Realities such as the above are not cause for concern for the likes of Thomas Friedman, who tells us that, "The world must understand that the Palestinians have not chosen suicide bombing out of 'desperation' stemming from the Israeli occupation." As for those of us sufficiently na?ve to believe that there might be an understandable (if not justifiable) impulse behind suicide bombings, Friedman quips, "a lot of other people in the world are desperate, yet they have not gone around strapping dynamite to themselves." He declines to identify who these "other people" are, perhaps because the complexities of the Israeli-Palestinian conflict do not lend themselves to as simplistic an analogy as Friedman would like to use. Seven full years after Oslo, not even 18 percent of the West Bank and Gaza were under Palestinian control. Meanwhile, Palestinian unemployment fluctuates between 20 and 60 percent, depending on whether or not Palestinian towns are being sealed off by the IDF when the survey is conducted. Since the new intifada began, over a thousand Palestinian civilians have been killed. None of this, we are told, has led to Palestinian "desperation."

Friedman is apparently comfortable with placing the blame squarely on Palestinian shoulders, arguing that, "President Clinton offered the Palestinians a peace plan that could have ended their 'desperate' occupation, and Yasser Arafat walked away." While ignoring for the moment that Clinton technically did not offer anything, opting instead to merely articulate support for Barak's proposal, a few facts are in order. The offer made to Arafat did not include control of West Bank water sources; it did not include control of the West Bank-Jordan or Gaza Strip-Egypt borders; it did not even include all of the West Bank and the Gaza Strip - only 65 percent of those territories would have been turned over to Palestinian control. But most importantly, it did not include a contiguous state - Palestinian lands would have been divided up into what would effectively have been cantons. Friedman does not apparently feel these facts are important or in any way make the offer extended to Arafat anything less than generous. Why the focus on Friedman? The sad fact is that he is not unique in any way among American commentators in the Israeli-Palestinian conflict. Indeed, he is squarely within the mainstream, which persists in misinforming its readers and obscuring basic facts about the Israeli occupation from the light of day.

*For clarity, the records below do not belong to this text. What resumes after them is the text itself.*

Simulation summary

Crystal  Symmetry  System  Functional  Remark  Result
Zr₃VSe₈  R3̄m  two-dimensional structure, 1-layer  PBEsol+DMFT  -  maximum dynamically screened moment of a d shell in the paramagnetic state 1.341 μB; maximum instantaneous local moment of a d shell 2.078 μB; mass enhancement m*/m 2.172
NaAlP₂S₆  Fdd2  Br atom occupying a S lattice site (site 2 of 3), 1 in every 24 substituted  r2SCAN  -  total spin magnetic moment of the cell 1 μB; largest atomic spin magnetic moment 0.228 μB
cinnabar-type mercuric telluride  -  As atom occupying a Hg lattice site, 1 in every 12 substituted  rev-vdW-DF2  doubtful: it includes the strain energy of another functional's geometry  ΔE_sub 0.72 eV
AuInTe2  -  neutral Au vacancy in a sheet, 32-atom cell, from the pure elements  r2SCAN+D3(BJ)  doubtful: it includes the strain energy of another functional's geometry  E_form 0.67 eV
Ni2AuIn4  R-3m  -  HSE06  doubtful: it includes the strain energy of another functional's geometry  formation energy from the elements -0.17 eV per atom
Tl₂TeCl₄I₂  I4/m  -  HSE06  -  calculated energy band gap 2.62 eV
VSn₂TaTe₂Se₆  Pm  -  rev-vdW-DF2  -  DOS near EF (about ±0.4 eV) 0.499 states/eV per atom; spin polarization around the Fermi energy 15.29 %; largest atomic spin magnetic moment 0.649 μB; E_mix (ref. VSn₂TaSe₈ and VSn₂TaTe₈, both P2/m) -2.954 meV/atom
UIrSi₃ (100) surface  I4mm  thickness t = 4.1 Å  PET-OMat-S (machine-learned potential)  -  surface energy γ 1.36 J/m²
MnB2TiO6  R-3  neutral Ti vacancy, 40-atom cell  HSE06  -  calculated energy of the lowest unoccupied state relative to the highest occupied state 1.322 eV; total spin magnetic moment of the cell 16 μB; largest atomic spin magnetic moment 3.864 μB
IrPd₃Ni₄Si₈  Cm  -  optPBE-vdW  -  DOS near EF (about ±0.4 eV) 0.301 states/eV per atom
Fe₅Si (010) surface  Cmmm  thickness t = 11.8 Å  N12  -  calculated energy band gap 0.00 eV
zinc aluminate spinel  Fd3̄m  Be atom occupying an Al lattice site, 1 in every 8 substituted  r2SCAN  -  cell parameter a 8.041 Å; average distance from the dopant site to its 6 nearest neighbors 1.892 Å; volume change per atom -1.474 %
Al₂BPAs₂ (112̄0) surface  P3m1  thickness t = 9.4 Å  LDA  -  VBM depth below vacuum 5.14 eV
SrCaCu₂P₂ (112̄0) surface  P3̄m1  thickness t = 4.0 Å  PET-MAD-S 1.6 (machine-learned potential)  -  surface energy γ 1.06 J/m²
CdIn2O4  I41/amd  -  HSE06  -  calculated widest band gap in the vicinity of the Fermi level 2.550 eV; calculated energy of the lowest unoccupied state relative to the highest occupied state 2.550 eV
PtNiO₂  R3̄m  -  r2SCAN  not the ground state  net spin moment 0.27 μB per atom
Sb₂AsS₂  C2/m  Ni atom occupying a Sb lattice site (3-fold site), 1 in every 12 substituted  HISS  -  calculated widest band gap in the vicinity of the Fermi level 0.744 eV; calculated energy of the lowest unoccupied state relative to the highest occupied state 0.000 eV; total spin magnetic moment of the cell 1 μB; largest atomic spin magnetic moment 1.162 μB
MgZnBi  -  neutral Mg-on-Bi antisite in a sheet, 24-atom host supercell  PBEsol  doubtful  electron work function 3.88 eV
SnGe₃STe₂Se  P1  -  vdW-DF-cx  doubtful: it includes the strain energy of another functional's geometry  E_mix (ref. SnGe₃STe₃ and SnGe₃SSe₃, both Pm) -3.203 meV/atom
wurtzite manganese(II) selenide (101̄0) surface  -  thickness t = 10.8 Å  PBEsol  not the ground state  surface energy γ 0.42 J/m²
Y₄CNS₂  P2/m  -  HISS  -  calculated energy band gap 0.00 eV
Ti₃Nb₂Al₂ (101̄1) surface  R3̄m  thickness t = 7.6 Å  HSE06  doubtful: it includes the strain energy of another functional's geometry  surface energy γ 2.41 J/m²
CdHg₄Zn₃S₈  P3m1  neutral Hg-site vacancy (site 3 of 4), 48-atom host supercell  r2SCAN+D3(BJ)  doubtful: the moment doesn't fit the electron count, so bands are partly filled on this k-mesh  total spin magnetic moment of the cell 1.249 μB; largest atomic spin magnetic moment 0.190 μB
pyrite-type palladium pernitride  -  As atom occupying a Pd lattice site, 1 in every 16 substituted  rMS-RPBEl  doubtful: it includes the strain energy of another functional's geometry  ΔE_sub 1.42 eV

Tragically, the paradigm presented by Friedman - that Palestinians understand only force and are bent on destruction - is the essence of bigotry. The actions of suicide bombers are not to be condoned, but if we have any hope of ending the decades old conflict in the Middle East, it is crucial that we go beyond Friedman's facile dismissal of Palestinian "desperation" and attempt to understand why so many Palestinians feel they have no recourse but suicide missions. A good starting point for change would be within the mainstream press. The true feelings of those at The New York Times are perhaps best expressed when Friedman writes that, "All [Palestinians] can agree on as a community is what they want to destroy, not what they want to build." One wonders whether The Times would print an op-ed arguing something as racist as the notion that Jews - or any ethnic group other than Palestinians - as a community can only agree on what they want to destroy.